PDF/A-1a fails accessibility check after DOCX to PDF conversion

dvtdaten · April 27, 2022, 1:03pm

Hello

Using Aspose.Words 22.3. I create PDF/A-1a documents, and the resulting PDFs are tested with PAC3 (Die Barrierefreiheit von PDF-Dokumenten und die Missverständnisse zu PAC - Stiftung "Zugang für alle" ) for accessibility. But both detect figure elements without alternative text, but I guess, the element should not be a figure but an artifact instead.
This is a similar problem as the one which was solved with WORDSNET-21521 last year.

Attached are input and output files and a screenshot of a PAC3 check: 4055.zip (245.5 KB)

KInd regards!

alexey.noskov · April 27, 2022, 2:06pm

@dvtdaten The mentioned issue has been resolved in 21.5 version of Aspose.Words.
In your case, the problem occurs because images in your document actually do not have alternative text. You can set it programmatically. For example see the following code:

Document doc = new Document("C:\\Temp\\in1.docx");

Iterable<Shape> shapes = doc.getChildNodes(NodeType.SHAPE,true);
for(Shape s : shapes)
{
    if(s.getAlternativeText() == "")
        s.setAlternativeText("This is an image");
}

PdfSaveOptions opt = new PdfSaveOptions();
opt.setCompliance(PdfCompliance.PDF_UA_1);
doc.save("C:\\Temp\\out.pdf", opt);

Here is the result of PDF check:

dvtdaten · April 29, 2022, 8:06am

Hello Alexey!

Yes, that workaround fixes the accessibility check, but the problem is, that some of that shapes are not images, they are textboxes. Therefore I referenced WORDSNET-21521 .

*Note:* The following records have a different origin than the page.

Computed values

- BaMo4As3 (space group P4/mmm): r2SCAN ρ 7.61 g/cm³, cohesion energy 4.36 eV per atom, electronic density of states at the Fermi level N(E_F) 0.63 per eV per atom
- monoclinic BaLa3Pr2Ni6 intermetallic (space group No. 11): r2SCAN ρ 6.88 g/cm³, signed distance to the hull of all other phases (positive above) 53 meV atom⁻¹, electronic density of states at the Fermi level N(E_F) 0.72 per eV per atom
- orthorhombic ScO2H (space group No. 62): r2SCAN+rVV10 ρ 3.09 g/cm³, signed distance to the hull of all other phases (positive above) 15 meV atom⁻¹, cohesion energy 5.91 eV per atom [expt.: ScO2H (orthorhombic, Cmcm): density = 3020 kg/m³, or 3.02 g/cm³]
- double perovskite Ba2ScTaO6 (space group Fm-3m): r2SCAN ρ 7.09 g/cm³, signed distance to the hull of all other phases (positive above) -103 meV atom⁻¹, cohesion energy 6.81 eV per atom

DFT results

Crystal; Space group; Functional; Theoretical E_gap [eV]
Sc5Se2; C2/c; r2SCAN meta-GGA; 0.00
AgCdInSe3; C222_1; r2SCAN meta-GGA; 0.53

Computed values

- Cr2FeC [Pnma]: DFT (PBE) ρ_calc 7.51 g/cm^3, energy above the convex hull of competing phases 29 meV atom⁻¹, cohesive energy (E_coh) 5.31 eV/atom, D(E_F) 0.90 per eV per atom
- α-NaMnO2: r2SCAN+U ρ_calc 4.23 g/cm^3, energy above the convex hull of competing phases -70 meV atom⁻¹; vs measured: NaMnO2 (β, Pmmn): density 4.2 g/cm³
- Na2Mn3Cl8 [R-3m]: r2SCAN+U ρ_calc 2.61 g/cm^3, energy above the convex hull of competing phases 0 meV atom⁻¹
- Sr2RhSbO6 [P21/c]: r2SCAN+rVV10 ρ_calc 6.60 g/cm^3, energy above the convex hull of competing phases 13 meV atom⁻¹, cohesive energy (E_coh) 5.17 eV/atom
- NaBrF2 [R-3m]: r2SCAN+rVV10 ρ_calc 3.32 g/cm^3, energy above the convex hull of competing phases 48 meV atom⁻¹, cohesive energy (E_coh) 2.90 eV/atom
- NbNiSi [Pnma]: r2SCAN meta-GGA ρ_calc 7.43 g/cm^3, cohesive energy (E_coh) 6.01 eV/atom, D(E_F) 0.61 per eV per atom
- TlTe [R3m]: r2SCAN+rVV10 ρ_calc 7.42 g/cm^3, energy above the convex hull of competing phases 161 meV atom⁻¹, cohesive energy (E_coh) 2.54 eV/atom, D(E_F) 0.08 per eV per atom; vs measured: TlTe (tetragonal, I4/mcm): density 8.42 g/cm³
- Co2Pt [Cmcm]: DFT (PBE) ρ_calc 13.68 g/cm^3, energy above the convex hull of competing phases 22 meV atom⁻¹, cohesive energy (E_coh) 5.26 eV/atom, D(E_F) 0.72 per eV per atom
- KLaAl4Si4 [P-3m1]: r2SCAN meta-GGA ρ_calc 2.86 g/cm^3, energy above the convex hull of competing phases -3 meV atom⁻¹, cohesive energy (E_coh) 4.06 eV/atom, D(E_F) 0.19 per eV per atom
- ordered Rb0.5K0.5BiO2 [C2]: r2SCAN meta-GGA ρ_calc 6.20 g/cm^3, cohesive energy (E_coh) 3.66 eV/atom
- MgNiPt2 [I4/mmm]: DFT (PBE) ρ_calc 13.46 g/cm^3, energy above the convex hull of competing phases 59 meV atom⁻¹, cohesive energy (E_coh) 4.78 eV/atom, D(E_F) 1.23 per eV per atom
- WHI2 [Imm2]: r2SCAN+U+rVV10 ρ_calc 5.93 g/cm^3, energy above the convex hull of competing phases 182 meV atom⁻¹
- ReBr2Cl2 [Fdd2]: r2SCAN+rVV10 ρ_calc 5.47 g/cm^3, energy above the convex hull of competing phases 42 meV atom⁻¹, cohesive energy (E_coh) 3.32 eV/atom
- V2O5 [Fdd2]: r2SCAN meta-GGA ρ_calc 2.38 g/cm^3, cohesive energy (E_coh) 5.79 eV/atom; vs measured: V2O5 (Pmmn): density 3.35 g/cm³ (298 K); V2O5 (orthorhombic, Pmmn): cohesive energy 3802 kJ/mol (atomization energy at 0 K)
- Ag5Fe3Al2S10 [Pm]: r2SCAN meta-GGA ρ_calc 4.28 g/cm^3, energy above the convex hull of competing phases 23 meV atom⁻¹, cohesive energy (E_coh) 3.86 eV/atom
- Cs2CdCoO4 [I-4]: r2SCAN meta-GGA ρ_calc 5.28 g/cm^3, cohesive energy (E_coh) 3.66 eV/atom
- KLaAl2Si2 [P-3m1]: r2SCAN meta-GGA ρ_calc 3.10 g/cm^3, cohesive energy (E_coh) 3.93 eV/atom, D(E_F) 0.29 per eV per atom
- Li2ReO3 [R-3c]: r2SCAN meta-GGA ρ_calc 7.83 g/cm^3, energy above the convex hull of competing phases 116 meV atom⁻¹, cohesive energy (E_coh) 5.05 eV/atom
- La3Y4Th4 [I4/mmm]: r2SCAN meta-GGA ρ_calc 7.61 g/cm^3, cohesive energy (E_coh) 4.67 eV/atom
- LiMn2S4 [Fd-3m]: r2SCAN meta-GGA ρ_calc 3.26 g/cm^3, energy above the convex hull of competing phases 13 meV atom⁻¹, cohesive energy (E_coh) 3.81 eV/atom, D(E_F) 0.43 per eV per atom
- Cu2MgO4 [P42/m]: r2SCAN meta-GGA ρ_calc 4.37 g/cm^3, cohesive energy (E_coh) 4.13 eV/atom
- Mo2P2O7 [C2/m]: r2SCAN+U ρ_calc 4.04 g/cm^3, energy above the convex hull of competing phases 155 meV atom⁻¹
- NaBe4O4 [P-6m2]: r2SCAN+rVV10 ρ_calc 1.26 g/cm^3, energy above the convex hull of competing phases 269 meV atom⁻¹, cohesive energy (E_coh) 5.54 eV/atom, D(E_F) 0.11 per eV per atom
- ScCrHfO5 [Cc]: DFT (PBE) ρ_calc 6.45 g/cm^3, cohesive energy (E_coh) 6.73 eV/atom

alexey.noskov · April 29, 2022, 8:19am

@dvtdaten Thank you for additional information. As i already mentioned the referenced issue has been fixed few releases ago. In your case you can filter shapes with images using condition like this:

for(Shape s : shapes)
{
    if(s.hasImage() && s.getAlternativeText() == "")
        s.setAlternativeText("This is an image");
}

dvtdaten · April 29, 2022, 9:15am

I referenced WORDSNET-21521 because I had the same problem there, this post PDF/A-1a Fails Accessibility Check | DOCX to PDF Conversion using .NET - #12 by tahir.manzoor and my respose apply to the the current case too, I guess: The element with the text “DVT - Daten-Verarbeitung-Tirol GmbH” for example should not be a figure, but an artifact instead.

alexey.noskov · April 29, 2022, 1:24pm

@dvtdaten As I can see MS Word also exports textboxes as figures structure elements in PDF, so Aspose.Words behavior seems to be correct here.